5. Friendship. We’ve all been there. We’ve also had those relationships that threaten to emotionally destroy us at any given second. We love our friends, want the best for our friends, but sometimes their decisions weigh too heavily on our conscience. That’s what Jackie was to Sade; a best friend, but a burden. If you had a childhood best friend, you’ll find something about Jackie and Sade’s relationship that reminds you of yourself (and relationships with others).
6. Sade. She’s a character that comes to life right before your eyes. From the first page to the last, Sade is developing. She’s growing. Her loyalty is probably the most admirable thing about her, but it’s also her Achilles heel. What did I love most about Sade? She’s the perfect protagonist. She’s perfect because she’s not perfect. She comes with her own set of faults and problems, and it’s impossible not to root for her.
In the end, I smiled. I laughed. I cried (my poor Kindle was soaked!). This is definitely a book for the young (or the young at heart). It will grab you and touch you on so many levels.

TASK GOAL: According to the book review, which of Sade's qualities is both probably the most admirable thing about her and her Achilles heel?

RECORDED DATA:
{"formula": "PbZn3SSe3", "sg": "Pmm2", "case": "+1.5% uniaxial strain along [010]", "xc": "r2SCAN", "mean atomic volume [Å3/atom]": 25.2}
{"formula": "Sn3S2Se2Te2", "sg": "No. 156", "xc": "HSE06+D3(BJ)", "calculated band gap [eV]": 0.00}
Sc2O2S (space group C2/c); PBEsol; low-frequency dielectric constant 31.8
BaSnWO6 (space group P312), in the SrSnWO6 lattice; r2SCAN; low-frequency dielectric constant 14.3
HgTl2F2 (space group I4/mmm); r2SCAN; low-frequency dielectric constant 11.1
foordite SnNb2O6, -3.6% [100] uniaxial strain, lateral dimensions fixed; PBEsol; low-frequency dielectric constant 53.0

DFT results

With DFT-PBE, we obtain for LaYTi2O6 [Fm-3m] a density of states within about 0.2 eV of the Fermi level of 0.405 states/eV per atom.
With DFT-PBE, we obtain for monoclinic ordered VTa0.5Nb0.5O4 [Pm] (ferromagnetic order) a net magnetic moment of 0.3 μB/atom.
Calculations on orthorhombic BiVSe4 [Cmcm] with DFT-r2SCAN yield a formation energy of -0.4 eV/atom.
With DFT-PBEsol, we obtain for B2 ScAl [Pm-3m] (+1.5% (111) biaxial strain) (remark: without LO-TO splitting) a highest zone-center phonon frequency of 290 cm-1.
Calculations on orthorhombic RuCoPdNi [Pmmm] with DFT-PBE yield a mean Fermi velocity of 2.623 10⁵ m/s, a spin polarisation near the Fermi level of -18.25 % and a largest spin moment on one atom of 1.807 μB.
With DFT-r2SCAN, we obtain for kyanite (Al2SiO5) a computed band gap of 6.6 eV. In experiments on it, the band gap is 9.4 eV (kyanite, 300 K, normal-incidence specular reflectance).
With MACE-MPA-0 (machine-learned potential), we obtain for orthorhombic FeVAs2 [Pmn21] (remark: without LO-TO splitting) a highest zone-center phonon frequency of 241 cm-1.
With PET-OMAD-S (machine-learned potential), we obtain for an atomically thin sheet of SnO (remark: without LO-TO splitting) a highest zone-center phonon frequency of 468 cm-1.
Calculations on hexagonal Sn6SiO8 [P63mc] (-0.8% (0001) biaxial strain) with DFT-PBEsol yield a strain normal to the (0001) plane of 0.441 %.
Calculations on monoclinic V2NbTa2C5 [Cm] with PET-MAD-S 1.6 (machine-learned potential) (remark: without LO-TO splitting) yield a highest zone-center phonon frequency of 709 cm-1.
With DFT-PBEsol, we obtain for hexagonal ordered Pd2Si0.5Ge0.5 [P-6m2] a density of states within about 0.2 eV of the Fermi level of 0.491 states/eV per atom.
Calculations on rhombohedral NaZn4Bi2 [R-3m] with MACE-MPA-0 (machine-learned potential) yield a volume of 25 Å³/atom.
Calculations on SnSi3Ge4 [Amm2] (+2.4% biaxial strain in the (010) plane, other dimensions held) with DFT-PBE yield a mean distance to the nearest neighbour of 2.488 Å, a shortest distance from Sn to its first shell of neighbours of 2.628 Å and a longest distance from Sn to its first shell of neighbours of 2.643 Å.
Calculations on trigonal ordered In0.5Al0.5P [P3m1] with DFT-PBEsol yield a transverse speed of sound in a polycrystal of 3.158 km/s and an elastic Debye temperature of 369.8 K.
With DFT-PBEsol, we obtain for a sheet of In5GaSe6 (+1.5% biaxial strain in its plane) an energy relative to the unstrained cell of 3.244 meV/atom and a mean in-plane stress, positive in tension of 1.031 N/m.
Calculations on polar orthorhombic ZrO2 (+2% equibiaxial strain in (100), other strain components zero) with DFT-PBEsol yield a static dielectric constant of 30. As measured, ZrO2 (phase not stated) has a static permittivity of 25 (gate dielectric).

RESULT BELOW: Her loyalty.